He was forced to settle for the watered-down ban on “flavored liquid nicotine products.”

Ald. Nick Sposato (38th) and Anthony Napolitano (41st) argued even that was too much.

“At a time when we’re looking at anywhere between a $1.2 [billion] and $1.5 billion deficit, we should be doing everything we can to keep as much revenue in the city of Chicago” as possible, Napolitano said.

“Myself being a border ward in a one-stop society where we do one-stop shop, I’m pushing everybody out to my surrounding eight suburbs that are right across the street.”

Sposato added: “We’re just killing business in this city. We’re making things tougher and tougher. … It’s hurting business. It’s hurting the bottom line.”

North Side Ald. Harry Osterman (48th) countered that the health of Chicago’s youth should not be “compromised” to accommodate the city budget, even though it’s drowning in red ink.

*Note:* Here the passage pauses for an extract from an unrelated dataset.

6.799], [-6.008, 5.562, 6.872], [-9.091, 3.076, 6.951], [-6.042, 3.027, 7.018], [-9.121, 5.643, 7.109], [-7.6, 4.436, 7.112], [-1.518, 4.431, 7.095], [-4.438, 4.461, 7.077], [-10.67, 4.434, 7.132], [-2.968, 5.721, 7.127], [-5.917, 1.313, 7.691], [-12.08, 1.407, 7.698], [-9.043, 1.489, 7.887], [-2.765, 1.624, 8.021], [-1.755, 3.287, 8.663], [-7.423, 1.425, 8.864], [-10.629, 1.6, 8.868], [-4.492, 1.566, 8.964], [-1.194, 0.804, 8.941], [-7.437, 4.455, 9.063], [-11.147, 4.488, 9.088], [-4.504, 4.542, 9.147], [-5.915, 3.231, 9.814], [-10.6, 3.133, 10.297], [-1.989, 3.233, 10.447], [-12.112, 5.87, 10.525], [-7.946, 0.05, 10.622], [-4.148, 0.129, 10.684], [-8.248, 3.04, 11.228], [-6.109, 1.583, 12.114], [-10.322, 1.557, 12.158], [-6.104, 4.618, 12.155], [-2.047, 4.807, 12.151], [-2.099, 1.651, 12.183], [-10.215, 4.686, 12.226], [-4.079, 3.102, 13.486], [-0.061, 3.128, 13.551], [-8.178, 0.221, 13.609], [-4.136, 0.217, 13.614], [-0.05, 0.226, 13.596], [-8.189, 3.112, 13.773], [-6.13, 4.554, 15.008], [-10.204, 4.564, 15.052], [-2.099, 4.56, 14.981], [-6.124, 1.672, 15.008], [-10.213, 1.664, 15.038], [-2.1, 1.682, 14.998], [-8.159, 3.111, 16.483], [-0.086, 3.114, 16.419], [-4.116, 3.118, 16.42], [-8.142, 0.213, 16.432], [-0.107, 0.208, 16.41], [-4.103, 0.212, 16.413], [-6.118, 1.66, 17.86], [-10.206, 1.679, 17.853], [-2.111, 1.672, 17.827], [-6.135, 4.559, 17.846], [-10.196, 4.579, 17.832], [-2.103, 4.547, 17.815]]}}], "notes_on_the_results": {"notes": ["in cells 1 and 2 one or more of the contact's atoms have at least four O neighbours, as in their oxide, which the mixed layer's thickness can miss; the barrier is that of this reacted interface", "at electron barriers under 0.31 eV the Fermi level is inside r²SCAN's own conduction band, whose electrons may hold the barrier up", "in all of its cells the two crystals have mixed, so the interface isn't abrupt: the barrier there is that of the mixed layer found, and not of the contact's own crystal and face, and the interface energy includes the heat of that reaction, as far as this thin cell and short search let it go", "the search could add or remove atoms at the chemical potentials given, as if from a reservoir, and the interface energy includes what that gained; had the two crystals been their only source, with pure elements left over, the same cells would give 1.95 J/m², or less if those elements reacted in turn", "the valence edge is the highest level on the k-mesh, without spin–orbit coupling, so the gap and the hole barrier may be a little over this method's converged values"]}, "run_times": ["structure search with the learned potential PET-MAD, 2 runs (116 to 197 atoms): 665 to 1,556 s each on 16 vCPUs (AMD EPYC).", "r²SCAN relaxation, 2 runs (116 to 197 atoms): 131 to 380 s each on 16 vCPUs (AMD EPYC).", "r²SCAN single point (116 atoms): 709 s on 16 vCPUs (Intel Xeon).", "r²SCAN single point (197 atoms): 275 s on 16 vCPUs (Intel Xeon)."]}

An impassioned South Side Ald. Stephanie Coleman (16th) talked about the nine-year life-expectancy gap between Black and white Chicagoans and claimed two of those nine years were “directly associated with smoking and [tobacco] products” targeted to young people.

“I have a ward where, every corner, there is a liquor store, a corner store. And they are attracted to pineapple and flavors and cherries. There’s also a black market where people are actually losing their lives selling … the `loosies,’ ” Coleman said.

“What’s fun and fruitful now is fatal to young people, especially young people of color.”

O’Shea acknowledged “both sides have given up things that were important to them” in the prelude to Wednesday’s vote.

Nevertheless, he called the ban on flavored vaping products a “major step forward” toward combatting a “the very serious public health crisis we have in our country.”

“We all know that vaping products are marketed to children with flavors like apple berry bubble-gum, cotton candy, gummy bear, fruit loops, strawberry shortcake. So please, don’t hide behind ‘vaping is a cessation [device].’ They’re targeting our children. And it will cost lives,” he said.

Lightfoot applauded O’Shea for his “willingness to listen and forge a compromise.”

Like her predecessor Rahm Emanuel, Lightfoot said the issue is “personal to me.”

“I’m hearing stories, even from my daughter’s school, of fifth-graders who are smoking and using vaping products in the bathrooms of elementary schools,” she said.

“My father was a two-pack-a-day smoker for my entire growing up years. He only stopped smoking because he couldn’t get enough oxygen to breathe. He was on oxygen for the last two years of his life. And I watched him die a slow, painful, miserable death.”

Emanuel pursued a sweeping anti-smoking agenda that drove the teen smoking rate down to 10.7 percent.

It included: raising the smoking age to 21; imposing the nation’s highest cigarette tax; banning e-cigarettes wherever smoking is prohibited; moving them behind the counter of retail stores; banning the sale of flavored tobacco products within 500 feet of schools; taxing e-cigarettes and prohibiting coupons and discounts that Big Tobacco uses to drive down the price of a pack of cigarettes to lure teens to take up the habit.